WORK TO BE COMPLETED: When you copy the entries, keep every word exactly as it stands.

··· TASK MATERIAL ···

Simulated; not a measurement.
{"formula": "Zr2TiAu", "space_group": "Ama2", "property": "magnetic moments under pressure", "method": {"name": "r²SCAN, from cells of slightly less and more volume with the shape and atoms relaxed, at 0 K", "program": "dft", "known_error": "In our tests of r²SCAN on three strongly magnetic metals, the net moment's fall with pressure was within 12% of the measured one in two of them, but three times too small in YFe₂, and in 29 crystals whose d ln m/d ln V was 1 or more, another meta-GGA found no magnetic order in half, and typically differed by a factor of two in the rest."}, "notes": ["The values leave out spin–orbit coupling.", "The remaining notes are on the crystal's structure and ground state.", "r²SCAN can give a metal moments that are too large, or that the real one lacks, and can choose the wrong order."], "values": {"log_moment_slope_with_log_volume": 3.59, "hydrostatic_bulk_modulus_GPa": 126}, "structure": {"cell": {"a": 5.393, "b": 7.634, "c": 7.588}, "sites": [["Zr", "4a", 0, 0, 0], ["Zr", "4b", 0.25, 0.1254, 0.3874], ["Ti", "4b", 0.25, 0.3771, 0.1354], ["Au", "4b", 0.25, 0.2519, 0.7573]], "relaxed_in": "r²SCAN", "starting_structure": "a calculated one from the Open Quantum Materials Database"}, "ground_state": {"method": "r²SCAN", "program": "dft", "energy_above_hull_meV_per_atom": 28, "magnetic_order": "antiferromagnetic"}, "notes_on_the_results": {"notes": ["With 2% less and more volume (steps of 0.02 in ln V), and the shape and atoms relaxed, in the same magnetic order, the pressure changes by +2.62 and −2.41 GPa, which is a bulk modulus of 126 GPa. Each 1% of volume changes a by 0.32%, b by 0.36% and c by 0.32%.", "The integral of the spin density's size, which is 0.25 μB per atom, changes by −7.25% when squeezed and by +7.11% when stretched, so d ln m/d ln V is 3.59."]}, "run_times": {"this_property": ["r²SCAN relaxation in a fixed cell, 6 runs (16 atoms, 280 k-points, spin-polarised): from 68 s (1 step) to 2.2 min (3 steps) on 16 vCPUs (AMD EPYC), summing to 10 min."]}}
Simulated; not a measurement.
{"formula": "In2Bi", "space_group": "P6_3/mmc", "property": "phonon-limited electrical resistivity", "method": {"name": "An attempt at harmonic phonons and their coupling to the electrons by linear response in r²SCAN, without spin–orbit coupling", "program": "dft", "known_error": "In our tests, several metals that have been made had an imaginary phonon in PBEsol, and of the 48 that didn't, three had one in r²SCAN."}, "notes": ["The second relaxation and the linear response have no dispersion forces."], "caution": "The crystal's structure or ground state is in some doubt; see the notes after the results.", "structure": {"cell": {"a": 5.494, "c": 6.492}, "sites": [["In", "2a", 0, 0, 0], ["In", "2c", "1/3", "2/3", 0.25], ["Bi", "2d", "1/3", "2/3", 0.75]], "relaxed_in": "r²SCAN+rVV10", "starting_structure": "a calculated one from the Materials Project"}, "values": {"resistivity_300K_microohm_cm": null}, "ground_state": {"method": "r²SCAN+rVV10", "program": "dft", "energy_above_hull_meV_per_atom": 48, "magnetic_order": "none"}, "notes_on_the_results": {"notes": ["No value is given. In r²SCAN it has an imaginary harmonic phonon, of 2.7i meV at Γ. The crystal may distort, or be held by its atoms' own motion, or the functional may be wrong. A mode this small can also come from too few k-points. In that phonon, In has 78% of the atoms' mean square displacement and Bi 22%. That displacement is 100% along c. Of the mean square motion between In and its nearest neighbours (In and Bi), 22% is along the bonds and the rest across them. For the linear response, the crystal was first relaxed again in r²SCAN, where its volume is 2.5% larger. Spin–orbit coupling is left out, which may matter with Bi.", "The remaining notes are on the crystal's structure and ground state.", "Only estimates put some other structures of this formula higher, so one may still be lower. They rest on stored DFT results in the DFT code's r²SCAN, shifted by a fit to the scale of the DFT code's r²SCAN+rVV10. Only the shift depends on structures that a learned potential relaxed."]}, "run_times": {"this_property": ["r²SCAN single point (6 atoms, 100 k-points): 6 s on 4 vCPUs (AMD EPYC).", "r²SCAN relaxation (6 atoms, 294 k-points, 5 steps): 14 s on 4 vCPUs (AMD EPYC).", "r²SCAN relaxation (6 atoms, 648 k-points, 4 steps): 7 s on 16 vCPUs (AMD EPYC).", "r²SCAN DFPT electron–phonon coupling with its ground state, Boltzmann resistivity and Eliashberg equations, stopped early after an imaginary phonon (6 atoms, 6×6×6 k-mesh, 2×2×2 q-mesh): 1.7 min on 16 vCPUs (AMD EPYC).", "Together these used 31 vCPU-minutes."]}}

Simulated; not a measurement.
{"formula": "Sc3Ir2PdSn3", "space_group": "P-62m", "property": "Mössbauer parameters", "of": {"nucleus": "193Ir"}, "method": {"name": "r²SCAN", "program": "our DFT code", "known_error": "In our tests its isomer shifts missed 7 measured ones by 0.12 mm/s on average, of a range of 2.5, but none was in an alloy."}, "notes": ["The parameters are for atoms at rest. They are calculated with harder PAW data than usual. Velocities are for the γ ray of 73 keV. The splitting has the sign of eQVzz, for the ground level's tabulated quadrupole moment Q of +751 mb (Stone, IAEA, INDC(NDS)-0833, 2021).", "The isomer shift is against Ir metal, from the density at the nucleus by a straight line that is fitted to the measured shifts of 7 sites. So few sites make the known error itself unsure, and five of them are complex ions, which we calculated in salts of our own choice. We have compared this nucleus's splitting with measurement in only one oxide, where they agreed.", "Spin–orbit coupling is left out, which can move the gradients at and beside Ir and Sn. In our tests it moved some heavy elements' by next to nothing, and Bi's in Bi₂Se₃ by over half.", "In our repeats, our DFT code's and VASP's largest splittings of this nucleus differed by over a quarter in 8 of 34 crystals."], "values": {"sites": {"Ir": {"isomer_shift_mm_per_s": 0.26}}}, "structure": {"cell": {"a": 7.629, "c": 3.343}, "sites": [["Sc", "3f", 0.3922, 0, 0], ["Ir", "2d", "1/3", "2/3", 0.5], ["Pd", "1a", 0, 0, 0], ["Sn", "3g", 0.7175, 0, 0.5]], "relaxed_in": "r²SCAN", "starting_structure": "a calculated one from the Open Quantum Materials Database"}, "ground_state": {"method": "r²SCAN", "program": "our DFT code", "energy_above_hull_meV_per_atom": 0, "magnetic_order": "none"}, "notes_on_the_results": {"notes": ["By Löwdin's projections, Ir's d orbitals hold 8.16 electrons, and dxy + dx²−y² − (dxz + dyz)/2 − dz² is +0.09, with z along the axis of Vzz. These counts move charge from anions to cations, so they compare only between sites with like neighbours, and to about 0.03 electron. A positive imbalance makes Vzz more positive, but uneven p orbitals, which aren't counted, often outweigh it."]}, "run_times": {"this_property": ["Our DFT code, r²SCAN single point with electric field gradients (9 atoms, 2,904 k-points, 800 eV cutoff): 85 s on 16 vCPUs (AMD EPYC).", "Our DFT code, r²SCAN single point with electric field gradients (9 atoms, 1,539 k-points, 800 eV cutoff): 2.5 min on 4 vCPUs (AMD EPYC).", "Our DFT code, r²SCAN single point (9 atoms, 735 k-points): 34 s on 4 vCPUs (AMD EPYC).", "Together these used 35 vCPU-minutes."]}}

···

WRITTEN ANSWER:
Simulated; not a measurement.
{"formula": "Zr2TiAu", "space_group": "Ama2", "property": "magnetic moments under pressure", "method": {"name": "r²SCAN, from cells of slightly less and more volume with the shape and atoms relaxed, at 0 K", "program": "dft", "known_error": "In our tests of r²SCAN on three strongly magnetic metals, the net moment's fall with pressure was within 12% of the measured one in two of them, but three times too small in YFe₂, and in 29 crystals whose d ln m/d ln V was 1 or more, another meta-GGA found no magnetic order in half, and typically differed by a factor of two in the rest."}, "notes": ["The values leave out spin–orbit coupling.", "The remaining notes are on the crystal's structure and ground state.", "r²SCAN can give a metal moments that are too large, or that the real one lacks, and can choose the wrong order."], "values": {"log_moment_slope_with_log_volume": 3.59, "hydrostatic_bulk_modulus_GPa": 126}, "structure": {"cell": {"a": 5.393, "b": 7.634, "c": 7.588}, "sites": [["Zr", "4a", 0, 0, 0], ["Zr", "4b", 0.25, 0.1254, 0.3874], ["Ti", "4b", 0.25, 0.3771, 0.1354], ["Au", "4b", 0.25, 0.2519, 0.7573]], "relaxed_in": "r²SCAN", "starting_structure": "a calculated one from the Open Quantum Materials Database"}, "ground_state": {"method": "r²SCAN", "program": "dft", "energy_above_hull_meV_per_atom": 28, "magnetic_order": "antiferromagnetic"}, "notes_on_the_results": {"notes": ["With 2% less and more volume (steps of 0.02 in ln V), and the shape and atoms relaxed, in the same magnetic order, the pressure changes by +2.62 and −2.41 GPa, which is a bulk modulus of 126 GPa. Each 1% of volume changes a by 0.32%, b by 0.36% and c by 0.32%.", "The integral of the spin density's size, which is 0.25 μB per atom, changes by −7.25% when squeezed and by +7.11% when stretched, so d ln m/d ln V is 3.59."]}, "run_times": {"this_property": ["r²SCAN relaxation in a fixed cell, 6 runs (16 atoms, 280 k-points, spin-polarised): from 68 s (1 step) to 2.2 min (3 steps) on 16 vCPUs (AMD EPYC), summing to 10 min."]}}
Simulated; not a measurement.
{"formula": "In2Bi", "space_group": "P6_3/mmc", "property": "phonon-limited electrical resistivity", "method": {"name": "An attempt at harmonic phonons and their coupling to the electrons by linear response in r²SCAN, without spin–orbit coupling", "program": "dft", "known_error": "In our tests, several metals that have been made had an imaginary phonon in PBEsol, and of the 48 that didn't, three had one in r²SCAN."}, "notes": ["The second relaxation and the linear response have no dispersion forces."], "caution": "The crystal's structure or ground state is in some doubt; see the notes after the results.", "structure": {"cell": {"a": 5.494, "c": 6.492}, "sites": [["In", "2a", 0, 0, 0], ["In", "2c", "1/3", "2/3", 0.25], ["Bi", "2d", "1/3", "2/3", 0.75]], "relaxed_in": "r²SCAN+rVV10", "starting_structure": "a calculated one from the Materials Project"}, "values": {"resistivity_300K_microohm_cm": null}, "ground_state": {"method": "r²SCAN+rVV10", "program": "dft", "energy_above_hull_meV_per_atom": 48, "magnetic_order": "none"}, "notes_on_the_results": {"notes": ["No value is given. In r²SCAN it has an imaginary harmonic phonon, of 2.7i meV at Γ. The crystal may distort, or be held by its atoms' own motion, or the functional may be wrong. A mode this small can also come from too few k-points. In that phonon, In has 78% of the atoms' mean square displacement and Bi 22%. That displacement is 100% along c. Of the mean square motion between In and its nearest neighbours (In and Bi), 22% is along the bonds and the rest across them. For the linear response, the crystal was first relaxed again in r²SCAN, where its volume is 2.5% larger. Spin–orbit coupling is left out, which may matter with Bi.", "The remaining notes are on the crystal's structure and ground state.", "Only estimates put some other structures of this formula higher, so one may still be lower. They rest on stored DFT results in the DFT code's r²SCAN, shifted by a fit to the scale of the DFT code's r²SCAN+rVV10. Only the shift depends on structures that a learned potential relaxed."]}, "run_times": {"this_property": ["r²SCAN single point (6 atoms, 100 k-points): 6 s on 4 vCPUs (AMD EPYC).", "r²SCAN relaxation (6 atoms, 294 k-points, 5 steps): 14 s on 4 vCPUs (AMD EPYC).", "r²SCAN relaxation (6 atoms, 648 k-points, 4 steps): 7 s on 16 vCPUs (AMD EPYC).", "r²SCAN DFPT electron–phonon coupling with its ground state, Boltzmann resistivity and Eliashberg equations, stopped early after an imaginary phonon (6 atoms, 6×6×6 k-mesh, 2×2×2 q-mesh): 1.7 min on 16 vCPUs (AMD EPYC).", "Together these used 31 vCPU-minutes."]}}

Simulated; not a measurement.
{"formula": "Sc3Ir2PdSn3", "space_group": "P-62m", "property": "Mössbauer parameters", "of": {"nucleus": "193Ir"}, "method": {"name": "r²SCAN", "program": "our DFT code", "known_error": "In our tests its isomer shifts missed 7 measured ones by 0.12 mm/s on average, of a range of 2.5, but none was in an alloy."}, "notes": ["The parameters are for atoms at rest. They are calculated with harder PAW data than usual. Velocities are for the γ ray of 73 keV. The splitting has the sign of eQVzz, for the ground level's tabulated quadrupole moment Q of +751 mb (Stone, IAEA, INDC(NDS)-0833, 2021).", "The isomer shift is against Ir metal, from the density at the nucleus by a straight line that is fitted to the measured shifts of 7 sites. So few sites make the known error itself unsure, and five of them are complex ions, which we calculated in salts of our own choice. We have compared this nucleus's splitting with measurement in only one oxide, where they agreed.", "Spin–orbit coupling is left out, which can move the gradients at and beside Ir and Sn. In our tests it moved some heavy elements' by next to nothing, and Bi's in Bi₂Se₃ by over half.", "In our repeats, our DFT code's and VASP's largest splittings of this nucleus differed by over a quarter in 8 of 34 crystals."], "values": {"sites": {"Ir": {"isomer_shift_mm_per_s": 0.26}}}, "structure": {"cell": {"a": 7.629, "c": 3.343}, "sites": [["Sc", "3f", 0.3922, 0, 0], ["Ir", "2d", "1/3", "2/3", 0.5], ["Pd", "1a", 0, 0, 0], ["Sn", "3g", 0.7175, 0, 0.5]], "relaxed_in": "r²SCAN", "starting_structure": "a calculated one from the Open Quantum Materials Database"}, "ground_state": {"method": "r²SCAN", "program": "our DFT code", "energy_above_hull_meV_per_atom": 0, "magnetic_order": "none"}, "notes_on_the_results": {"notes": ["By Löwdin's projections, Ir's d orbitals hold 8.16 electrons, and dxy + dx²−y² − (dxz + dyz)/2 − dz² is +0.09, with z along the axis of Vzz. These counts move charge from anions to cations, so they compare only between sites with like neighbours, and to about 0.03 electron. A positive imbalance makes Vzz more positive, but uneven p orbitals, which aren't counted, often outweigh it."]}, "run_times": {"this_property": ["Our DFT code, r²SCAN single point with electric field gradients (9 atoms, 2,904 k-points, 800 eV cutoff): 85 s on 16 vCPUs (AMD EPYC).", "Our DFT code, r²SCAN single point with electric field gradients (9 atoms, 1,539 k-points, 800 eV cutoff): 2.5 min on 4 vCPUs (AMD EPYC).", "Our DFT code, r²SCAN single point (9 atoms, 735 k-points): 34 s on 4 vCPUs (AMD EPYC).", "Together these used 35 vCPU-minutes."]}}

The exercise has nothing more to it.